A Yogic Approach to Performance?

There are six of us in the Ubud yoga studio and we have arrived roughly fifteen minutes early in order to soften and quieten. On the teak floor are laid mauve and turquoise yoga mats, one of which we each claim. Some of us gather props around us: lilac blocks for stiff knees, blue bolsters for hovering sitting bones, sea-green straps for tight ham strings. We pass around a bottle of natural mosquito repellent. All this is done in silence.

We sit.

The studio seems to float in the palm trees. Through the sliding window-walls my gaze flows, out over a lake of rice paddy green and towards the sacred blue volcano, Gunung Agung, where I find my focus. The breeze whips up an olefactory cocktail from the scent of frangipani, incense and citronella. I close my eyes.

I listen.

A bird sounds like a firework. A baby cries. Water trickles from one rice terrace down to the next. Someone says ‘dude’ in the café below. A wood planer screams.
Eka’s voice pours in to the atmosphere like the cane syrup I just had in my latte.

‘Listen to the furthest sound you can hear. …Listen without labeling or judging: Bad sound. Good sound….. Take two step back and just be silent observer.’

Ducks quack and there, all the way out there in the distance, I hear a bee buzzing in an orchid. I listen deeper.

‘Now bring your attention in to the room and to your breath…. Just observe…. With kindness…Let go control…Surrender…. Let your breath breathe you.’

It is at this point that I bring in my spirit guide, the one who cracks open and brings compassion flooding in to my heart like no other …(Is it me? asks Julian later) It is at this point that I summon our cat, Oscar. I see him sleeping on the sofa at home (which he is probably doing), his grey coat rising and falling. I see his simple aliveness through his breathing. I see his fur stretch over his expanding body and release back to density as his body contracts. Then, very gently so as not to trip and break it, so as not to spill the compassion along the way, I transfer the image like a tray of drinks over to myself. I take two steps back and observe my breath causing my chest to rise and fall, my belly to expand and contract. I see my breath breathing my body into another moment of existence, and another, and I am overcome with gratitude.

We bring our hands together, thumbs touching the planes of our chest and chant ‘om’ three times. Our voices mingle, touch, brush against one another, vibrate together. My throat is open, connected to my heart, allowing sound to flow from it into the space with no blockages.

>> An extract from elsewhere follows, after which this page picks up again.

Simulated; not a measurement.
{"formula": "Rb2EuGaSi4O12", "space_group": "C2/c", "property": "Mössbauer parameters", "of": {"nucleus": "151Eu"}, "method": {"name": "r²SCAN", "program": "dft", "known_error": "In our tests its isomer shifts missed 26 measured ones by 1.3 mm/s on average, of a range of 14."}, "notes": ["The parameters are for atoms at rest. Velocities are for the γ ray of 21.54 keV. The coupling is eQVzz, for the ground level's tabulated quadrupole moment Q of +903 mb (Stone, IAEA, INDC(NDS)-0833, 2021).", "The isomer shift is against EuF₃, from the density at the nucleus by a straight line that is fitted to the measured shifts of 26 sites. It spreads the shifts of Eu(II) about half as widely again as they are measured. For Eu(III) it has held only in oxides and a fluoride. Beside Cl and Br, r²SCAN left that ion partly divalent, and its shift 4 mm/s too low. We haven't compared this nucleus's calculated couplings with measured ones.", "Spin–orbit coupling is left out, which can move the gradients at and beside Eu. In our tests it moved some heavy elements' by next to nothing, and Bi's in Bi₂Se₃ by over half.", "The gradients are those of the magnetic state, whose order, uneven filling of the orbitals or slight distortion can give a site a gradient or an asymmetry that the structure's symmetry forbids.", "The line was fitted to shifts from −13.6 to +0.8 mm/s, so one outside that range may be further off.", "The remaining notes are on the crystal's structure and ground state.", "r²SCAN puts Eu's filled 4f levels too high, which narrows the gap of a compound of divalent Eu or closes it, and its volume can be 5% too small. It also binds trivalent Eu too weakly, by about 0.6 eV for each Eu atom beyond its usual error, in our test against measurement.", "Beside the open 4f shell of trivalent Ce, Eu or Yb, the gap in r²SCAN usually opens at the 4f levels, and was 4 to 8 times too narrow in our tests on five oxides.", "r²SCAN can choose the wrong magnetic order, or give one to a crystal that really has none."], "caution": "The crystal's structure or ground state is in some doubt; see the notes after the results.", "values": {"sites": {"Eu": {"isomer_shift_mm_per_s": 1.5, "quadrupole_coupling_mm_per_s": null}}}, "structure": {"cell": {"a": 27.12, "b": 7.354, "c": 14.936, "beta": 123.51}, "sites": [["Rb", "8f", 0.0348, 0.237, 0.4544], ["Rb", "8f", 0.1917, 0.0039, 0.9647], ["Eu", "8f", 0.231, 0.2179, 0.7501], ["Ga", "8f", 0.0694, 0.1991, 0.7258], ["Si", "8f", 0.0625, 0.2694, 0.9229], ["Si", "8f", 0.1194, 0.1404, 0.1617], ["Si", "8f", 0.1618, 0.4753, 0.2961], ["Si", "8f", 0.167, 0.4713, 0.5082], ["O", "8f", 0.005, 0.3237, 0.6201], ["O", "8f", 0.0675, 0.1381, 0.8417], ["O", "8f", 0.0727, 0.0101, 0.1655], ["O", "8f", 0.0927, 0.1536, 0.0334], ["O", "8f", 0.0974, 0.4598, 0.9427], ["O", "8f", 0.1124, 0.3426, 0.201], ["O", "8f", 0.1395, 0.3143, 0.7717], ["O", "8f", 0.1717, 0.2946, 0.5755], ["O", "8f", 0.1754, 0.4035, 0.4113], ["O", "8f", 0.1871, 0.0767, 0.2287], ["O", "8f", 0.212, 0.3653, 0.0741], ["O", "8f", 0.2221, 0.4789, 0.3]], "relaxed_in": "r²SCAN", "starting_structure": "a measured one from the Crystallography Open Database"}, "ground_state": {"method": "r²SCAN", "program": "dft", "energy_above_hull_meV_per_atom": 0, "magnetic_order": "ferromagnetic", "kind_of_order_is_decided_in_this_method": false}, "notes_on_the_results": {"notes": ["At Eu the calculation gives a quadrupole coupling eQVzz of ±16.17 mm/s, from Vzz = ±12.9 and η = 1.00, with Vzz in 10²¹ V/m².", "No quadrupole coupling is given as a value, since the f shell isn't half full, and this calculation can't be relied on for which of its orbitals are filled.", "No hyperfine field is given, since in our tests at Eu and Gd its contact part was 3 to 8 times the whole measured field.", "The remaining notes are on the crystal's structure and ground state.", "Its Eu has a moment of about 6 μB, which marks it as trivalent, or nearly so. The real trivalent ion has no moment in its ground state, since its orbital moment, which is left out here, cancels its spin. r²SCAN also puts its one empty majority-spin 4f level at or just above the Fermi level, which closes any real gap or makes it far too narrow.", "The magnetic order is undecided, since the lowest states are too close to rank with confidence."]}, "run_times": {"this_property": ["r²SCAN single point with electric field gradients (80 atoms, 40 k-points, spin-polarised): 9.5 min on 32 vCPUs (Intel Xeon)."]}}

‘Now’ says Eka ‘bring your hands up to your forehead and say to yourself’ you are ready to continue this practice of moving meditation, synchronizing your body, your breath and your mind, and above all sending nothing but love and kindness to your body and to your brothers and sisters in this room’

Later, having examined the state of my cellulite whilst finding my drishte in downward dog, having sweated through what Eka calls the Viagra pose, having twisted and balanced, fallen once and recovered myself in mountain pose, having come to a point of energized stillness and inner calm, and sipping a ‘tangy tamarind cooler’ in the café that drips with bee-filled orchids, I think about performance preparation. I think about us musicians back stage running up and down our instruments in panic, competing with the person to our left who is playing the Tchaikowsky concerto at double speed, or to our right who is doing the Guinness book of Records amount of staccatos in one up-bow staccato. Of the energy coursing through the hands of the girl opposite in anticipation of giving, and the gleeful mockery we make of her in our minds for having stage fright. Of the fact that our mind is already on stage, or, even better, in the bar afterwards. Of the pride or the shame or the fear we have in anticipation of OUR performance (the one we made ourselves with our talent and fingers and brains.). And I think that we musicians have a great deal yet to learn.